The platform is supported by four tubular legs, which are further supported by four huge suction piles on the seabed. The platform was attached to the legs with 16 M240 superbolts, 16 studs of around five metres and 16 special locknuts, using the cup and ball bearing method.
The platform is designed to drill three wells through one of its 3.25m-diameter tubular legs. A ten-inch gas export riser passes out through one of the other legs, which is also equipped with a ten-inch riser for possible future imports. The pressure required to transport the gas from the field is provided by a Solar Centaur 40 compressor turbine.

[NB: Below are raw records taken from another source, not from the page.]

orthorhombic germanium telluride (Pnma, no. 62) by optB88-vdW (remark: doubtful: it includes the strain energy of another functional's geometry) => formation enthalpy -0.1 eV atom⁻¹ [experiment: GeTe (R3m): formation enthalpy = -7.8 kcal/mol (298 K)]
rhombohedral PdPtH6 (R-3, no. 148) by SG4 => formation enthalpy 0.1 eV atom⁻¹
ZrO2 (Pnma) by r²SCAN => formation enthalpy -3.7 eV atom⁻¹ [experiment: ZrO2 (α, monoclinic, P21/c): formation enthalpy = -263.04 kcal/mol (single crystal, 298.15 K)]
BaAs2Sb (C2/m) by PBEsol => formation enthalpy -0.6 eV atom⁻¹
When trigonal BeLi₃F₅ (P3̄1m) is calculated with r²SCAN, the energy of formation is -3.24 eV per atom.

When tetragonal V₂Sb (I4/mmm) is calculated with r²SCAN, the energy of formation is -0.28 eV per atom.

We ran r²SCAN on monoclinic CoHf₂As (P2₁/m) and found that its energy of formation is -0.76 eV per atom.

We ran GGA-PBE on Ni3Pb2S2 (I213) and found that its energy of formation is -0.33 eV per atom.

We ran r²SCAN+U on monoclinic V₂MnO₅ (Cc) and found that its energy of formation is -2.36 eV per atom.

When cubic Nb₃Sb₂Te₅ (I4̄3m) is calculated with r²SCAN, the energy of formation is -0.46 eV per atom.

When monoclinic K₃HS (P2₁/m) is calculated with r²SCAN+rVV10, the energy of formation is -0.83 eV per atom.

We ran r²SCAN on monoclinic Ta₄UC₅ (C2/m) and found that its energy of formation is -0.65 eV per atom.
DFT results

HF2⁻-mediated Si–O bond scission in the SiO2 model cluster Si(OSiH3)F2-OSiH3 in water, with 3 extra explicit water molecules and 1 M etchant, via an associative route by r²SCAN-D4/SMD//B3LYP-D4 (remark: this method missed its lab check) => free energy of the pre-reaction complex with respect to the isolated reactants at 25 °C 21.6 kJ/mol, free-energy difference at 25 °C (first intermediate, an adduct, minus separated reactants) -2.3 kJ/mol, G_rel of TS2 (Si–F forming, 3 × H transfer, 25 °C, zero at isolated reactants) 18.7 kJ/mol, relative Gibbs energy of the adduct INT2 (25 °C, separated reactants as zero) -7.8 kJ/mol, Int3 adduct free energy vs. free reactants (25 °C) -10.4 kJ/mol, ΔG(TS3, Si–O cleavage) vs. separated reactants at 25 °C 1.2 kJ/mol
aqueous oxidation of the Ge-Ge bond of GeH(GeH3)(SiH3)-GeH3 (a cluster model of SiGe) by HO2⁻, etchant conc. 1 M, single-step oxidation, 3 added explicit H₂O by r²SCAN-D4/SMD//B3LYP-D4 (remark: this method missed its lab check) => free energy of the pre-reaction complex with respect to the isolated reactants at 25 °C 16.6 kJ/mol, Gibbs energy of the transition state relative to the separated reactants (2 Ge-O bonds form, Ge-Ge breaks and O-O breaks, 25 °C) 78.5 kJ/mol, ΔG of the product complex vs. separated reactants (25 °C) -310.3 kJ/mol
Si-H cleavage reaction between the HF2⁻ anion and SiGe in aqueous media (cluster model: Si(GeH3)(SiH3)(OH)-H), with 3 extra explicit water molecules and 1 M etchant, via an associative route by r²SCAN-D4/SMD//B3LYP-D4 (remark: this method missed its lab check) => free energy of the pre-reaction complex with respect to the isolated reactants at 25 °C 14.2 kJ/mol, ΔG of TS1 for Si-F bond formation at 25 °C with respect to the separate reactants 42.8 kJ/mol, Gibbs free energy of the intermediate (adduct) relative to the separated reactants at 25 °C 34.4 kJ/mol, relative Gibbs energy of TS2 (Si-H cleavage and H transfer, 25 °C, separated reactants = 0) 37.4 kJ/mol, ΔG of the product complex vs. separated reactants (25 °C) -68.8 kJ/mol
Si–N bond scission by H3PO4 in water for the SiH2(NH2)–NHSiH3 cluster model of H-rich SiN_x or polysilazane, with 3 extra explicit water molecules and 1 M etchant, via an associative route by PBE0-D3(BJ)/SMD//B3LYP-D4 (remark: this method missed its lab check) => free energy of the pre-reaction complex with respect to the isolated reactants at 25 °C -9.9 kJ/mol, ΔG of TS1 for Si-O bond formation at 25 °C with respect to the separate reactants 5.2 kJ/mol, free-energy difference at 25 °C (first intermediate, an adduct, minus separated reactants) -36.2 kJ/mol, ΔG‡ of TS2 (2 H transfers) measured from the separated reactants at 25 °C -10.9 kJ/mol, relative Gibbs energy of the adduct INT2 (25 °C, separated reactants as zero) -43.3 kJ/mol, ΔG of the product complex vs. separated reactants (25 °C) -65.1 kJ/mol

With LDA, we obtain for PdAu2Sn [P3m1] (at 8 GPa) (remark: doubtful) an average vF of 7.132 10⁵ m/s.

Calculations on L12 Fe3Pt [Pm-3m] with PBEsol (remark: doubtful) yield an average vF of 3.001 10⁵ m/s.

With PBEsol, we obtain for trigonal CaSi2 [P-3m1] (in the BaSi2 lattice) (remark: doubtful) an average vF of 6.000 10⁵ m/s.

With LDA, we obtain for CuPt [P-6m2] (on the lattice of NiPt) an average vF of 7.240 10⁵ m/s.

Calculations on hcp Ir (pressurized to 10 GPa) with WC (remark: doubtful) yield an average vF of 5.480 10⁵ m/s.

Calculations on trigonal WMoN2 [P3m1] with LDA (remark: doubtful) yield an average vF of 3.314 10⁵ m/s.

Calculations on Eu2SeTe [R-3m] (+1.6% biaxial strain in the (0001) plane) with PBE yield an average vF of 1.372 10⁵ m/s, a maximum local spin moment of 6.613 μB, a strain energy per atom of 2.800 meV/atom and a ⟨σ∥⟩ (tension positive) of 1.037 GPa.

In experiments on MnTe (P63/mmc), the ordered moment is 4.62 μB (for Mn, at 2 K, by neutron diffraction, on a single crystal). Calculations on α-MnTe [P63/mmc] (-3% isotropic strain within the (0001) plane) with PBE yield an average vF of 3.501 10⁵ m/s, a maximum local spin moment of 3.784 μB and a ⟨σ∥⟩ (tension positive) of -2.311 GPa.

With r2SCAN, we obtain for Heusler FeCo2Ge (pressurized to 10 GPa) an average vF of 9.357 10⁵ m/s and a maximum local spin moment of 3.070 μB.

Calculations on tetragonal RuPt2Ni [P4/mmm] (-2.4% uniaxial deformation along [110]) with PBE (remark: doubtful) yield an average vF of 2.670 10⁵ m/s.

Calculations on SiSn [Fm-3m] with PBEsol (remark: doubtful) yield an average vF of 12.93 10⁵ m/s.

Calculations on rhombohedral AgCuAl [R3m] with PBE yield an average vF of 9.625 10⁵ m/s.

Calculations on trigonal AlBNAs [P3m1] (in the AlBNP lattice) with rev-vdW-DF2 (remark: doubtful) yield an average vF of 10.12 10⁵ m/s.

Calculations on hexagonal LaAlGe [P-6m2] with PBE yield an average vF of 3.685 10⁵ m/s.

With PBE, we obtain for omega-phase Nb an average vF of 4.501 10⁵ m/s.

Calculations on tetragonal In2SbBi [P4mm] (pressurized to 6 GPa) with optB86b-vdW (remark: doubtful) yield an average vF of 7.480 10⁵ m/s.

With PBEsol, we obtain for tetragonal CoCu2In [P4/mmm] an average vF of 3.349 10⁵ m/s.

With PBEsol, we obtain for hexagonal LaSi2 [P6/mmm] (remark: doubtful) an average vF of 5.291 10⁵ m/s.

With WC, we obtain for Heusler Co2FeIn an average vF of 5.792 10⁵ m/s and a maximum local spin moment of 2.805 μB.

With PBE, we obtain for monoclinic AuSbS2 [C2/m] (remark: doubtful) an average vF of 7.899 10⁵ m/s.

With optB88-vdW, we obtain for cubic PtCu3 [Pm-3m] (remark: doubtful) an average vF of 6.122 10⁵ m/s.

Calculations on hexagonal ZrMoN2 [P-6m2] (+1% isotropic strain within the (10-10) plane) with r2SCAN (remark: doubtful) yield an average vF of 2.462 10⁵ m/s.

With PBE, we obtain for L12 Ni3Ge an average vF of 1.566 10⁵ m/s.

Calculations on trigonal Nb2CN [P3m1] with PBE (remark: doubtful) yield an average vF of 3.228 10⁵ m/s.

Two gas-fuelled generators with a capacity of 347kW each and a 500kW back-up diesel generator provide the required power to operate the platform.
Safety equipment onboard the platform includes a diesel hydraulic fire pump, an electrically driven fire water pump and a free-fall lifeboat with capacity for 32 people.
Centrica’s F3-FA SIP’s topside weighs 4,000t and is 30m-long, 50m-wide and 30m-high. Each of the platform’s suction piles is 13m-long, has a diameter of 15m and weighs 400t. The platform’s legs are 75m-long, have a diameter of 3.5m and weigh 375t each. The stiffening frames weigh 425t each, while the overall weight of the platform is 9,500t.
The platform was installed employing the Boa 35 transportation barge, three tugs and a diving support vessel (DSV). Installation works were completed in September 2010.
The engineering, procurement, construction and installation (EPCI) contract for the platform was awarded to Heerema Fabrication Group (HFG). The company further subcontracted Iv-Oil & Gas to design the structure and topside process and procure tagged equipment, while SPT Offshore was subcontracted to design and fabricate the platform’s suction piles, as well as initiate the transport and installation operation.
Orca Offshore performed the transport and installation analysis for the platform, which involved motion and stability analysis, multi-body dynamic analysis, structural spectral analysis and scale model tests. The company employed Bentley’s MOSES model for calculating the transport forces.
Volker InfraDesign and NPM also took part in the platform installation. The bolted joints for the platform were supplied by Safe Tensioning System (STS).